● Exercise prompt:
Using the text on vision transformers and convolutional filters, answer these questions.
(a) Which team published the paper “An Image is Worth 16x16 Words: Transformers for Image Recognition at Scale“, and in what year?
(b) What values does the vertical edge detection filter have in its left, middle and right columns?
(c) In what order does the progression of learned abstractions run, from first to last?

Transformers are also being employed for vision applications (ViTs). This new class of models was empirically proven to be viable alternatives to more traditional Convolutional Neural Networks (CNNs) in the paper “An Image is Worth 16x16 Words: Transformers for Image Recognition at Scale“, published by the team at Google Brain in 2021.
Vision transformers are of a size and scale that are approachable for SoC designers targeting the high-performance, edge AI market. There’s just one problem: vision transformers are not CNNs and many of the assumptions made by the designers of first-generation Neural Processing Unit (NPU) and AI hardware accelerators found in today’s SoCs do not translate well to this new class of models.
ViTs garnered a lot of hype because the team at Google Brain proved that they were viable alternatives to CNNs. CNNs, as their name suggests, are built using convolutional filters. In Figure 1 below, we have a 6x6 input matrix on the left, a 3x3 convolutional filter in the middle, and a 4x4 output tensor on the right. The output tensor’s values are calculated by multiplying each 3x3 section of the input matrix on the left with the 3x3 convolutional filter.
This particular convolutional filter, with positive 1 values in its left column, 0 values in its middle column, and negative 1 values in its right column, produces positive output values where vertical edges are found in the original matrix, i.e. in the middle of the example input matrix.
Figure 1: Convolutional filter for detecting vertical edges
The important thing to note from the above example is that convolutional filters, like this vertical edge detection filter, learn local features within an image. CNNs have many of these filters and each filter learns what values will extract the most meaningful information from the input image, but each filter only considers information in a localized window of the input image, e.g. a 3x3 crop of the image.
By stacking layers of these convolutional filters on top of one another, i.e. creating deep neural networks (DNNs), these local filters gradually gain greater attention over more abstract patterns that exist in larger sections of the image because they are consuming as inputs the filter outputs from a collection of adjacent local filters. We can see this progression of learned abstractions – from edges, to textures, to patterns, to object parts, to full objects – by inspecting the intermediate layers of DNNs at different depths as depicted below in Figure 2.

● Data provided:
Ti 4.232 4.674 16.23
Ti 4.232 1.836 16.402
N 2.116 1.91 16.39
Ti 2.116 12.546 16.533
N 4.232 12.505 16.523
Ti 2.116 9.548 16.578
N 4.232 9.542 16.581
Ti 2.116 6.603 16.682
N 4.232 6.593 16.699
Ti 2.116 3.405 17.819
N 4.232 3.495 17.909
N 2.116 8.134 18.043
N 2.116 11.078 18.047
Ti 4.232 11.07 18.048
Ti 2.116 0.491 18.095
N 4.232 0.493 18.054
Ti 4.232 8.092 18.057
Ti 2.116 6.622 19.415
N 4.232 6.629 19.367
Ti 4.232 2.042 19.475
Ti 2.116 9.561 19.513
N 4.232 9.561 19.522
N 2.116 2.011 19.637
Ti 2.116 12.544 19.586
N 4.232 12.532 19.583
N 2.116 4.921 20.358
Ti 4.232 5.047 20.496
N 2.116 7.968 20.888
Ti 4.232 7.991 20.921
Ti 4.232 10.969 21.039
N 2.116 10.955 21.061
Ti 2.116 0.33 21.208
N 4.232 0.363 21.176
N 4.232 3.249 21.513
Ti 2.116 3.256 21.46
N 4.232 6.271 22.101
Ti 2.116 6.252 22.151
Ti 2.116 9.303 22.454
N 4.232 9.339 22.456
Ti 2.116 12.275 22.659
N 4.232 12.281 22.658
Ti 4.232 1.669 22.845
N 2.116 1.645 22.877
N 2.116 4.586 23.304
Ti 4.232 4.605 23.33
N 2.116 7.644 23.744
Ti 4.232 7.595 23.72
N 2.116 10.64 24.04
Ti 4.232 10.608 24.053
N 4.232 0.028 24.269
Ti 2.116 0.05 24.267
Ti 2.116 2.97 24.536
N 4.232 2.942 24.603
N 4.232 5.915 24.978
Ti 2.116 5.955 25.012
Ti 2.116 8.993 25.415
N 4.232 8.974 25.361
Ti 2.116 11.941 25.654
N 4.232 11.942 25.687
N 2.116 1.329 25.949
Ti 4.232 1.277 25.924
N 2.116 4.284 26.228
Ti 4.232 4.28 26.278
N 2.116 7.269 26.642
Ti 4.232 7.282 26.574
N 2.116 10.274 27.063
Ti 4.232 10.202 27.156
N 2.116 13.241 27.354
Ti 4.232 13.255 27.445
Ti 2.116 2.691 27.537
N 4.232 2.644 27.578
Ti 2.116 5.578 27.91
N 4.232 5.629 27.907
Ti 2.116 8.429 28.248
N 4.232 8.535 28.326
Ti 2.116 11.616 28.469
N 4.232 11.606 28.629
Ti 4.232 1.184 28.896
N 2.116 1.061 28.951
N 2.116 3.978 29.225
Ti 4.232 3.994 29.231
Ti 4.232 6.841 29.489
N 2.116 6.976 29.634
Ti 2.116 2.427 30.468
N 4.232 2.296 30.612
Ti 2.116 5.266 30.773
N 4.232 5.355 30.935
Ti 4.232 3.702 31.953
N 2.116 3.692 32.14

The cleaved cell (74 N and 74 Ti atoms), relaxed in r2SCAN:
148
Lattice="4.2322 0 0 2.1161 13.5496 0 0 0 38.0184" pbc="T T F"
N 4.232 5.187 5.713
Ti 2.116 5.21 5.899
N 2.116 6.885 6.873
Ti 4.232 6.793 7.041
N 2.116 3.826 7.264
Ti 4.232 3.956 7.402
N 4.232 11.665 7.908
Ti 2.116 11.663 8.087
N 4.232 8.503 8.169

● Completed task:
(a) The team at Google Brain published it in 2021.
(b) It has positive 1 values in its left column, 0 values in its middle column, and negative 1 values in its right column.
(c) It runs from edges, to textures, to patterns, to object parts, to full objects.